The plinth does a very good job, but the finnish is not top.

Next step is to mount the Moerch arm.

I will then look at damping the SP-10 frame and also the bearing housing.
Regards
Nils
 
Would it be of interest to examine the heat generated at the cap and bearing as evidence of friction? Just a thought...would be hard to measure I suppose. Would probably be best tested using a rig of some sort I suppose. Could also check for expansion and contraction of the material. Probably negligible and unnecessary.
 
The top part of the plinth I constructed several years ago inspired by the Cotter plinth as it is described on the soundfountain.com web page. (A PLINTH - TURNTABLE BASE for TECHNICS SP-10 mk2/MkIII Direct Drive -SL-1000 DD Professional Studio Turntable )Top layer is Corian, then several layers of aluminium, mdf and hdf.

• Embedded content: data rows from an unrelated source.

DFT results

According to r²SCAN+U, VO [Pmmn] has a shear modulus of 105 GPa, a Young's modulus of 264 GPa, a Poisson ratio of 0.26, a density of 5.55 g/cm³, a hydrostatic bulk modulus of 178 GPa and a universal anisotropy index of 1.5. Measurements on VO (Fm-3m) find a density of 5.5 g/cm³.
At the r2SCAN level, Sc8CuGa2 [C2/m] shows an elastic constant (C46) of 4.0 GPa.
At the r²SCAN+U level, Cu6CoO8 [Fm-3m] shows a magnetisation of 0.063 T and a spin polarisation at Fermi level of 100 %.
According to r2SCAN, MgPd3As [C2/m] has a reflectance (450 nm) of 55 %, a reflectance (550 nm) of 58 %, a reflectance (633 nm) of 62 % and a reflectance (650 nm) of 62 %.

[r2SCAN+D3(BJ)] alpha-UO3(10-10) in P-3m1, film thickness 9.8 Å: ionization energy = 7.7 eV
Calculated properties

WC gives Cs$_{3}$LaSc$_{2}$S$_{6}$ in Cm, No. 8 an energy of mixing from CsScS2 and CsLaS2 in the R3m structure of 18.77 meV/atom.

The plinth does a very good job, but the finnish is not top.

Next step is to mount the Moerch arm.

I will then look at damping the SP-10 frame and also the bearing housing.

I suspect that it might be logical to exploit some of the techniques used in certain isolation platforms. In particular those coming from Symposium Acoustics. Their essential strategy is to conduct spurious vibes and resonances away from the component on top of it down into the platform center where it is claimed to be dissipated. According to their hype they do this by stacking layers of different materials where each has a different material density. Typically, the top layer is the most dense and the center material is the least dense. then this is then mirrored about its center to provide the same layer structure to the bottom side of the platform.

It wouldn't be difficult to duplicate this scheme into a plinth build. And it would not be difficult to use the same or at least similar materials they use. Aluminum or stainless steel at the outer surfaces, then different densities of structural foam for the 2nd and middle layers with the least dense foam at center.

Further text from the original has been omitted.